YOUR ASSIGNMENT> Please return the whole listing exactly.

PROVIDED MATERIAL>
******

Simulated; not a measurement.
{"formula": "CaMg2(SO4)3", "space_group": "P6_3/m", "property": "orbital make-up of the electronic states", "method": {"name": "r²SCAN, with Löwdin's projections of the states", "program": "our DFT code", "known_error": "In our tests on 61 crystals, our DFT code and VASP agreed within 0.05 eV on a centre and 1 point on a share nine times in ten, but another choice of orbitals often changes a share by 10 to 60% of itself, and typically moves a centre by 0.1 eV, or by 0.3 for an early metal's d and 0.7 for a metal's p."}, "notes": ["Our DFT code projects the states on free atoms' orbitals, made orthogonal by Löwdin's method, and our own script averages over energy, so counts and shares are approximate.", "A shell's centre is the mean energy of the middle 80% of its filled states, over all its element's atoms, and its marks are the means around their 10% and 90% points. Its count includes its share of the bonds, so a formally empty shell has one too.", "What a shell has below the lowest energy that is counted, as in the 2s bands of N, O and F, is left out, so its count can be short.", "Energies are from the valence-band top, and states are counted down to −12 eV. A shell may have gaps between its marks, so its centre is a mean and needn't be a level. Weight in a distant band can pull a mark far out, and the centre too.", "The shares of the highest filled and the lowest empty state are means over any states that are degenerate with them. Those within 0.3 eV can differ, since a flatter band nearby can outweigh that state.", "The empty d shell of Ca is projected on for the shares, and not for the counts.", "The d shell of Ca is wide enough to take in part of the neighbours' states, so its weight in the filled states can be too high.", "The remaining notes are on the crystal's structure and ground state.", "The gap in r²SCAN is typically 20 to 30% too narrow, by our tests."], "caution": "Some of these results are doubtful; see the notes after them.", "values": {"filled_shells": {"S 3p": {"electrons_per_atom": 1.2, "centre_eV": -5.96, "lower_mark_eV": -6.8, "upper_mark_eV": -3.5}, "O 2p": {"electrons_per_atom": 5.0, "centre_eV": -2.67, "lower_mark_eV": -6.7, "upper_mark_eV": -0.2}}, "shares_within_0.3_eV_of_the_valence_band_top_percent": {"O 2p": 98, "the rest": 1}, "shares_within_0.3_eV_of_the_conduction_band_bottom_percent": {"Ca 3d": 28, "O 2p": 2, "S 3p": 2, "the rest": 68}, "shares_of_the_highest_filled_state_percent": {"O 2p": 99, "the rest": 1}, "shares_of_the_lowest_empty_state_percent": {"Ca 3d": 20, "S 3p": 1, "O 2p": 1, "the rest": 77}}, "structure": {"cell": {"a": 8.323, "c": 7.381}, "sites": [["Ca", "2b", 0, 0, 0], ["Mg", "4f", "1/3", "2/3", 0.0484], ["S", "6h", 0.3624, 0.033, 0.25], ["O", "6h", 0.0441, 0.203, 0.25], ["O", "6h", 0.1254, 0.5235, 0.25], ["O", "12i", 0.1442, 0.7052, 0.5854]], "relaxed_in": "r²SCAN", "starting_structure": "a calculated one from the Materials Project"}, "ground_state": {"method": "r²SCAN", "program": "our DFT code", "energy_above_hull_meV_per_atom": 6, "magnetic_order": "none"}, "notes_on_the_results": {"notes": ["The rest of the states lies in shells that aren't named, such as most elements' outer s, or in no orbital, as between the atoms. At the conduction-band bottom it is so large that the named shells are a poor description. Most metals' empty p shells aren't projected on, so their neighbours' counts and shares take in part of that weight."]}, "run_times": {"this_property": ["Our DFT code, r²SCAN single point with density of states, 2 runs (36 atoms, 4×4×4 k-mesh, 8×8×8 k-mesh for the density of states): 31 to 35 s each on 16 vCPUs (AMD EPYC).", "Of these, the runs added for the analysis of the shells (methods run: r²SCAN) used 8.3 vCPU-minutes.", "Of these, the runs added for the analysis of the band edges (methods run: r²SCAN) used 9.3 vCPU-minutes.", "A calculation may also rest on runs that weren't added for it."]}}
"notes_on_the_results": {"notes": ["in cells 1, 2 and 4 the two interfaces together are rich in the semiconductor's anions, as the search could choose among a face's endings and add atoms; a real contact with fewer to draw on could have another barrier", "at electron barriers under 0.19 eV the Fermi level is inside r²SCAN's own conduction band, whose electrons may hold the barrier up", "in 1 of its 4 cells the two crystals have mixed, so the interface isn't abrupt: the barrier there is that of the mixed layer found, and not of the contact's own crystal and face, and the interface energy includes the heat of that reaction, as far as this thin cell and short search let it go", "the search could add or remove atoms at the chemical potentials given, as if from a reservoir, and the interface energy includes what that gained; had the two crystals been their only source, with pure elements left over or the alloy's proportions shifted, the same cells would give 0.85 J/m², or less if those elements reacted in turn", "along (001) this ordered alloy is a stack of pure planes, and the search tried only three of each face's four endings, so which parent compound's layer meets the contact, and a surplus of up to a plane, may come from that limit or from only a slight preference"]}, "run_times": ["structure search with the learned potential PET-MAD, 5 runs (117 to 165 atoms): 544 to 821 s each on 16 vCPUs (AMD EPYC, Intel Xeon).", "r²SCAN relaxation in our DFT code, 2 runs (117 to 129 atoms): 175 to 377 s each on 16 vCPUs (AMD EPYC).", "r²SCAN single point in our DFT code (129 atoms): 355 s on 60 vCPUs (AMD EPYC).", "r²SCAN relaxation in our DFT code, 2 runs (164 to 165 atoms): 220 to 333 s each on 60 vCPUs (AMD EPYC).", "r²SCAN single point in our DFT code, 2 runs (164 to 165 atoms): 104 to 271 s each on 60 vCPUs (AMD EPYC, Intel Xeon).", "r²SCAN single point in our DFT code (117 atoms): 240 s on 16 vCPUs (Intel Xeon)."]}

******

REPLY>
Simulated; not a measurement.
{"formula": "CaMg2(SO4)3", "space_group": "P6_3/m", "property": "orbital make-up of the electronic states", "method": {"name": "r²SCAN, with Löwdin's projections of the states", "program": "our DFT code", "known_error": "In our tests on 61 crystals, our DFT code and VASP agreed within 0.05 eV on a centre and 1 point on a share nine times in ten, but another choice of orbitals often changes a share by 10 to 60% of itself, and typically moves a centre by 0.1 eV, or by 0.3 for an early metal's d and 0.7 for a metal's p."}, "notes": ["Our DFT code projects the states on free atoms' orbitals, made orthogonal by Löwdin's method, and our own script averages over energy, so counts and shares are approximate.", "A shell's centre is the mean energy of the middle 80% of its filled states, over all its element's atoms, and its marks are the means around their 10% and 90% points. Its count includes its share of the bonds, so a formally empty shell has one too.", "What a shell has below the lowest energy that is counted, as in the 2s bands of N, O and F, is left out, so its count can be short.", "Energies are from the valence-band top, and states are counted down to −12 eV. A shell may have gaps between its marks, so its centre is a mean and needn't be a level. Weight in a distant band can pull a mark far out, and the centre too.", "The shares of the highest filled and the lowest empty state are means over any states that are degenerate with them. Those within 0.3 eV can differ, since a flatter band nearby can outweigh that state.", "The empty d shell of Ca is projected on for the shares, and not for the counts.", "The d shell of Ca is wide enough to take in part of the neighbours' states, so its weight in the filled states can be too high.", "The remaining notes are on the crystal's structure and ground state.", "The gap in r²SCAN is typically 20 to 30% too narrow, by our tests."], "caution": "Some of these results are doubtful; see the notes after them.", "values": {"filled_shells": {"S 3p": {"electrons_per_atom": 1.2, "centre_eV": -5.96, "lower_mark_eV": -6.8, "upper_mark_eV": -3.5}, "O 2p": {"electrons_per_atom": 5.0, "centre_eV": -2.67, "lower_mark_eV": -6.7, "upper_mark_eV": -0.2}}, "shares_within_0.3_eV_of_the_valence_band_top_percent": {"O 2p": 98, "the rest": 1}, "shares_within_0.3_eV_of_the_conduction_band_bottom_percent": {"Ca 3d": 28, "O 2p": 2, "S 3p": 2, "the rest": 68}, "shares_of_the_highest_filled_state_percent": {"O 2p": 99, "the rest": 1}, "shares_of_the_lowest_empty_state_percent": {"Ca 3d": 20, "S 3p": 1, "O 2p": 1, "the rest": 77}}, "structure": {"cell": {"a": 8.323, "c": 7.381}, "sites": [["Ca", "2b", 0, 0, 0], ["Mg", "4f", "1/3", "2/3", 0.0484], ["S", "6h", 0.3624, 0.033, 0.25], ["O", "6h", 0.0441, 0.203, 0.25], ["O", "6h", 0.1254, 0.5235, 0.25], ["O", "12i", 0.1442, 0.7052, 0.5854]], "relaxed_in": "r²SCAN", "starting_structure": "a calculated one from the Materials Project"}, "ground_state": {"method": "r²SCAN", "program": "our DFT code", "energy_above_hull_meV_per_atom": 6, "magnetic_order": "none"}, "notes_on_the_results": {"notes": ["The rest of the states lies in shells that aren't named, such as most elements' outer s, or in no orbital, as between the atoms. At the conduction-band bottom it is so large that the named shells are a poor description. Most metals' empty p shells aren't projected on, so their neighbours' counts and shares take in part of that weight."]}, "run_times": {"this_property": ["Our DFT code, r²SCAN single point with density of states, 2 runs (36 atoms, 4×4×4 k-mesh, 8×8×8 k-mesh for the density of states): 31 to 35 s each on 16 vCPUs (AMD EPYC).", "Of these, the runs added for the analysis of the shells (methods run: r²SCAN) used 8.3 vCPU-minutes.", "Of these, the runs added for the analysis of the band edges (methods run: r²SCAN) used 9.3 vCPU-minutes.", "A calculation may also rest on runs that weren't added for it."]}}
"notes_on_the_results": {"notes": ["in cells 1, 2 and 4 the two interfaces together are rich in the semiconductor's anions, as the search could choose among a face's endings and add atoms; a real contact with fewer to draw on could have another barrier", "at electron barriers under 0.19 eV the Fermi level is inside r²SCAN's own conduction band, whose electrons may hold the barrier up", "in 1 of its 4 cells the two crystals have mixed, so the interface isn't abrupt: the barrier there is that of the mixed layer found, and not of the contact's own crystal and face, and the interface energy includes the heat of that reaction, as far as this thin cell and short search let it go", "the search could add or remove atoms at the chemical potentials given, as if from a reservoir, and the interface energy includes what that gained; had the two crystals been their only source, with pure elements left over or the alloy's proportions shifted, the same cells would give 0.85 J/m², or less if those elements reacted in turn", "along (001) this ordered alloy is a stack of pure planes, and the search tried only three of each face's four endings, so which parent compound's layer meets the contact, and a surplus of up to a plane, may come from that limit or from only a slight preference"]}, "run_times": ["structure search with the learned potential PET-MAD, 5 runs (117 to 165 atoms): 544 to 821 s each on 16 vCPUs (AMD EPYC, Intel Xeon).", "r²SCAN relaxation in our DFT code, 2 runs (117 to 129 atoms): 175 to 377 s each on 16 vCPUs (AMD EPYC).", "r²SCAN single point in our DFT code (129 atoms): 355 s on 60 vCPUs (AMD EPYC).", "r²SCAN relaxation in our DFT code, 2 runs (164 to 165 atoms): 220 to 333 s each on 60 vCPUs (AMD EPYC).", "r²SCAN single point in our DFT code, 2 runs (164 to 165 atoms): 104 to 271 s each on 60 vCPUs (AMD EPYC, Intel Xeon).", "r²SCAN single point in our DFT code (117 atoms): 240 s on 16 vCPUs (Intel Xeon)."]}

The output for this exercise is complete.